You know how some people say they lose themselves at some point on this daily journey that makes up a life? Be it after a baby, mid-life crisis, job loss, what-have-you... For me, it felt like this year.
After uprooting myself from my family & former life & surviving a wedding {which wasn't my best day ever, can I just say - it was my tough, I don't like myself, I'm too scared to keep moving, but I gotta day}, I found myself trying to make things work + feel special & all magic-like, like I want my life to be. But, it's been so much harder than I ever expected. After 6+ years of living completely solo in my little cozy one bedroom apartment, in my little twin bed, with my very own bathroom, & doorbell {well, not on my bathroom door, but ya know}, & my own schedule where I do what I want when I want, I discovered something... I liked it that way, & this new life is going to be a major adjustment like none other. I wanted to be the best wife ever. I still want that, but to quote an older Francesca Battistelli song, "perfection is my enemy."

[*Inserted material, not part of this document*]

["O", 0.5328, 0.5032, 0.6405], ["O", 0.1566, 0.8504, 0.8184], ["O", 0.3336, 0.1591, 0.6391], ["Zr", 0.9795, 0.3455, 0.7092], ["Zr", 0.3378, 0.3637, 0.9357], ["O", 0.3211, 0.1941, 0.8206], ["O", 0.1502, 0.8651, 0.9643], ["O", 0.8097, 0.2816, 0.686], ["Zr", 0.988, 0.8414, 0.6628], ["O", 0.1732, 0.8406, 0.64], ["Ta", 0.0171, 0.9155, 0.8682], ["Ta", 0.9195, 0.1895, 0.7876], ["O", 0.019, 0.698, 0.6864], ["O", 0.011, 0.6768, 0.749], ["Ta", 0.2163, 0.2799, 0.8301], ["O", 0.4837, 0.0154, 0.638], ["Ta", 0.0261, 0.3374, 0.9365], ["O", 0.6328, 0.4943, 0.8299], ["O", 0.3506, 0.4574, 0.8421], ["O", 0.9886, 0.3302, 0.7524], ["Zr", 0.528, 0.3564, 0.6683], ["Zr", 0.4993, 0.8597, 0.7076], ["Ta", 0.002, 0.816, 0.9405], ["O", 0.7135, 0.0695, 0.7774], ["Zr", 0.4683, 0.8496, 0.9371], ["O", 0.5075, 0.4939, 0.9612], ["Ta", 0.9339, 0.1528, 0.8657], ["O", 0.8714, 0.1702, 0.9579], ["O", 0.8518, 0.7792, 0.8447], ["O", 0.1025, 0.3224, 0.8587], ["O", 0.0475, 0.2161, 0.6924], ["O", 0.1804, 0.0174, 0.6818], ["O", 0.2112, 0.4206, 0.9124], ["O", 0.8674, 0.9637, 0.8791], ["O", 0.5094, 0.6988, 0.6917], ["O", 0.6091, 0.2707, 0.7814], ["O", 0.0348, 0.7418, 0.8674], ["Ta", 0.3364, 0.008, 0.6648], ["O", 0.6173, 0.3007, 0.9599], ["O", 0.9675, 0.1705, 0.9097], ["O", 0.0152, 0.4623, 0.962], ["O", 0.7976, 0.1497, 0.6352], ["O", 0.494, 0.0138, 0.7342], ["O", 0.0871, 0.0926, 0.8496], ["O", 0.6599, 0.8143, 0.6381], ["O", 0.0782, 0.716, 0.9163], ["O", 0.6505, 0.307, 0.6398], ["O", 0.5485, 0.6923, 0.8604], ["O", 0.6626, 0.7593, 0.7996], ["O", 0.861, 0.445, 0.7291], ["O", 0.7867, 0.7214, 0.7469], ["Zr", 0.5825, 0.0754, 0.879], ["Zr", 0.8664, 0.6316, 0.7177], ["O", 0.335, 0.1861, 0.9619], ["O", 0.7825, 0.1785, 0.8674], ["O", 0.481, 0.0129, 0.962], ["O", 0.1881, 0.64, 0.8611], ["O", 0.0283, 0.0238, 0.6403], ["Zr", 0.057, 0.6491, 0.8251], ["Ta", 0.7449, 0.8447, 0.7639], ["Ta", 0.4738, 0.1645, 0.9366], ["O", 0.6401, 0.999, 0.6837], ["O", 0.1325, 0.5244, 0.6935], ["O", 0.4762, 0.5378, 0.9081], ["O", 0.3194, 0.8437, 0.685], ["O", 0.4955, 0.1555, 0.683], ["O", 0.84, 0.7022, 0.6377], ["Zr", 0.338, 0.5577, 0.8792], ["O", 0.9072, 0.0223, 0.7667], ["O", 0.4058, 0.9146, 0.8581], ["O", 0.8639, 0.3248, 0.7983], ["Zr", 0.9246, 0.5411, 0.8893], ["Zr", 0.818, 0.9806, 0.928], ["Zr", 0.6614, 0.5896, 0.9287], ["O", 0.8448, 0.6566, 0.9602], ["O", 0.3968, 0.2533, 0.9125], ["O", 0.8382, 0.7921, 0.6912], ["O", 0.6093, 0.2141, 0.9073]]}, "structure_after_r2scan": {"lattice_angstrom": [[9.567, 5.524, 0.0], [-9.567, 5.524, 0.0], [0.0, 0.0, 46.782]], "sites_fractional": [["Ga", 0.0021, 0.5046, 0.6002], ["Ga", 0.1693, 0.8353, 0.5988], ["Ga", 0.0049, 0.0071, 0.6002], ["Ga", 0.1709, 0.3358, 0.5996], ["Ga", 0.3345, 0.67, 0.6009], ["Ga", 0.335, 0.168, 0.5995], ["Ga", 0.5056, 0.5036, 0.6011], ["Ga", 0.669, 0.8349, 0.6001], ["Ga", 0.5002, 0.0017, 0.5987], ["Ga", 0.6672, 0.3325, 0.6004], ["Ga", 0.8338, 0.6706, 0.5994], ["Ga", 0.8337, 0.1669, 0.5973], ["N", 0.1685, 0.6692, 0.5856], ["N", 0.3338, 0.0016, 0.5855], ["N", 0.1703, 0.1698, 0.5855], ["N", 0.3383, 0.5045, 0.5874], ["N", 0.501, 0.8352, 0.5866], ["N", 0.5019, 0.3355, 0.5867], ["N", 0.6674, 0.6677, 0.5854], ["N", 0.8368, 0.0009, 0.5859], ["N", 0.6664, 0.1682, 0.585], ["N", 0.8333, 0.5012, 0.5871], ["N", 0.0036, 0.8383, 0.5864], ["N", 0.0032, 0.3373, 0.5868], ["Ga", 0.1672, 0.6671, 0.5442], ["Ga", 0.3333, 0.0002, 0.544], ["Ga", 0.167, 0.1667, 0.5442], ["Ga", 0.3347, 0.5011, 0.545], ["Ga", 0.5, 0.8333, 0.5447], ["Ga", 0.5004, 0.334, 0.5447], ["Ga", 0.6664, 0.6665, 0.5443], ["Ga", 0.8338, 0.9993, 0.5443], ["Ga", 0.6661, 0.167, 0.5438], ["Ga", 0.8331, 0.5001, 0.5448], ["Ga", 0.0006, 0.8343, 0.5445], ["Ga", 0.001, 0.3345, 0.5445], ["N", 0.0, 0.5, 0.5306], ["N", 0.1667, 0.8333, 0.5306], ["N", 0.0, 0.0, 0.5306], ["N", 0.1667, 0.3333, 0.5306], ["N", 0.3333, 0.6667, 0.5306], ["N", 0.3333, 0.1667, 0.5306], ["N", 0.5, 0.5, 0.5306], ["N", 0.6667, 0.8333, 0.5306], ["N", 0.5, 0.0, 0.5306], ["N", 0.6667, 0.3333, 0.5306], ["N", 0.8333, 0.6667, 0.5306], ["N", 0.8333, 0.1667, 0.5306], ["Ga", 0.0, 0.5, 0.4887], ["Ga", 0.1667, 0.8333, 0.4887], ["Ga", 0.0, 0.0, 0.4887], ["Ga", 0.1667, 0.3333, 0.4887], ["Ga", 0.3333, 0.6667, 0.4887], ["Ga", 0.3333, 0.1667, 0.4887], ["Ga", 0.5, 0.5, 0.4887], ["Ga", 0.6667, 0.8333, 0.4887], ["Ga", 0.5, 0.0, 0.4887], ["Ga", 0.6667, 0.3333, 0.4887], ["Ga", 0.8333, 0.6667, 0.4887], ["Ga", 0.8333, 0.1667, 0.4887], ["N", 0.1667, 0.6667, 0.475], ["N", 0.3333, 1.0, 0.475], ["N", 0.1667, 0.1667, 0.475], ["N", 0.3333, 0.5, 0.475], ["N", 0.5, 0.8333, 0.475], ["N", 0.5, 0.3333, 0.475], ["N", 0.6667, 0.6667, 0.475], ["N", 0.8333, 1.0, 0.475], ["N", 0.6667, 0.1667, 0.475], ["N", 0.8333, 0.5, 0.475], ["N", 0.0, 0.8333, 0.475], ["N", 1.0, 0.3333, 0.475], ["Ga", 0.1667, 0.6667, 0.4332], ["Ga", 0.3333, 1.0, 0.4332], ["Ga", 0.1667, 0.1667, 0.4332], ["Ga", 0.3333, 0.5, 0.4332], ["Ga", 0.5, 0.8333, 0.4332], ["Ga", 0.5, 0.3333, 0.4332], ["Ga", 0.6667, 0.6667, 0.4332], ["Ga", 0.8333, 1.0, 0.4332], ["Ga", 0.6667, 0.1667, 0.4332], ["Ga", 0.8333, 0.5, 0.4332], ["Ga", 0.0, 0.8333, 0.4332], ["Ga", 1.0, 0.3333, 0.4332], ["N", 0.0, 0.5, 0.4195], ["N", 0.1667, 0.8333, 0.4195], ["N", 0.0, 0.0, 0.4195], ["N", 0.1667, 0.3333, 0.4195], ["N", 0.3333, 0.6667, 0.4195], ["N", 0.3333, 0.1667, 0.4195], ["N", 0.5, 0.5, 0.4195], ["N", 0.6667, 0.8333, 0.4195], ["N", 0.5, 0.0, 0.4195], ["N", 0.6667, 0.3333, 0.4195], ["N", 0.8333, 0.6667, 0.4195], ["N", 0.8333, 0.1667, 0.4195], ["Ga", 0.0, 0.5, 0.3777], ["Ga", 0.1667, 0.8333, 0.3777], ["Ga", 0.0, 0.0, 0.3777], ["Ga", 0.1667, 0.3333, 0.3777], ["Ga", 0.3333, 0.6667, 0.3777], ["Ga", 0.3333, 0.1667, 0.3777], ["Ga", 0.5, 0.5, 0.3777], ["Ga", 0.6667, 0.8333, 0.3777], ["Ga", 0.5, 0.0, 0.3777], ["Ga", 0.6667, 0.3333, 0.3777], ["Ga", 0.8333, 0.6667, 0.3777], ["Ga", 0.8333, 0.1667, 0.3777], ["N", 0.1667, 0.6667, 0.364], ["N", 0.3333, 1.0, 0.364], ["N", 0.1667, 0.1667, 0.364], ["N", 0.3333, 0.5, 0.364], ["N", 0.5, 0.8333, 0.364], ["N", 0.5, 0.3333, 0.364], ["N", 0.6667, 0.6667, 0.364], ["N", 0.8333, 1.0, 0.364], ["N", 0.6667, 0.1667, 0.364], ["N", 0.8333, 0.5, 0.364], ["N", 0.0, 0.8333, 0.364], ["N", 1.0, 0.3333, 0.364], ["H", 0.3333, 1.0, 0.3422], ["H", 0.1667, 0.1667, 0.3422], ["H", 0.3333, 0.5, 0.3422], ["H", 0.5, 0.8333, 0.3422], ["H", 0.6667, 0.6667, 0.3422], ["H", 0.6667, 0.1667, 0.3422], ["H", 0.8333, 0.5, 0.3422], ["H", 0.0, 0.8333, 0.3422], ["H", 1.0, 0.3333, 0.3422], ["Ga", 0.0014, 0.4959, 0.9993], ["Ga", 0.1646, 0.8341, 0.0014], ["Ga", 0.9954, 0.9945, 0.9995], ["Ga", 0.1645, 0.3281, 0.0012], ["Ga", 0.3314, 0.666, 1.0], ["Ga", 0.3312, 0.1652, 0.0002], ["Ga", 0.4989, 0.4978, 0.0004], ["Ga", 0.6619, 0.8346, 0.9998], ["Ga", 0.4978, 0.0004, 0.0009], ["Ga", 0.6611, 0.3289, 0.9985], ["Ga", 0.8292, 0.6634, 0.0005], ["Ga", 0.8366, 0.1665, 0.9984], ["N", 0.1637, 0.6654, 0.0133], ["N", 0.332, 1.0, 0.0143], ["N", 0.1625, 0.1601, 0.0137], ["N", 0.3316, 0.498, 0.0134], ["N", 0.4975, 0.8341, 0.0144], ["N", 0.4992, 0.3324, 0.0142], ["N", 0.6634, 0.6674, 0.0132], ["N", 0.8311, 0.999, 0.0132], ["N", 0.6694, 0.1664, 0.0125], ["N", 0.8314, 0.495, 0.012], ["N", 0.9949, 0.8295, 0.0146], ["N", 0.9992, 0.3298, 0.0143], ["Ga", 0.1662, 0.6664, 0.0552], ["Ga", 0.3333, 0.0003, 0.0557], ["Ga", 0.166, 0.1653, 0.0554], ["Ga", 0.3333, 0.4999, 0.0553], ["Ga", 0.4999, 0.8336, 0.0556], ["Ga", 0.5001, 0.3332, 0.0555], ["Ga", 0.6662, 0.6672, 0.0552], ["Ga", 0.8332, 0.0003, 0.055], ["Ga", 0.6678, 0.167, 0.0548], ["Ga", 0.8331, 0.4989, 0.0547], ["Ga", 0.9992, 0.8332, 0.0557], ["Ga", 0.9995, 0.3325, 0.0556], ["N", 0.0, 0.5, 0.0692], ["N", 0.1667, 0.8333, 0.0692], ["N", 0.0, 0.0, 0.0692], ["N", 0.1667,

I wanted that "perfect" so bad some days, I pushed myself down & wore myself thin. I wanted {okay, still want} to please, maybe out of fear that if I didn't that I wouldn't truly be loved anymore. If I didn't bend myself out of shape & over extend & choose whatever he wanted & always be the loser when a loser/winner was needed, that the real me wouldn't be enough to be loved just for me.
Then there was the separation from my family, friends, & pretty much everything I held dear besides my husband. I made the choice. I chose him over everything, & sometimes it hurt, & was lonely, & was sad, & made me feel like I was the one who truly sacrificed.
So, it's been rough, but you know what? There has been beauty & sanctifying - for what better place to sanctify when all is overturned & life is new & crazy & I'm not recognizing me & my heart isn't being all pretty like I thought it was anymore, & all I've got is to cling to Him who knows my every hurt + counts every tear-fall?
Yep, God's got me where He wants me, & I'm going to stop kicking & be still, so He can work + display His glory in my little honest messy life. This is it. Thanks for reading.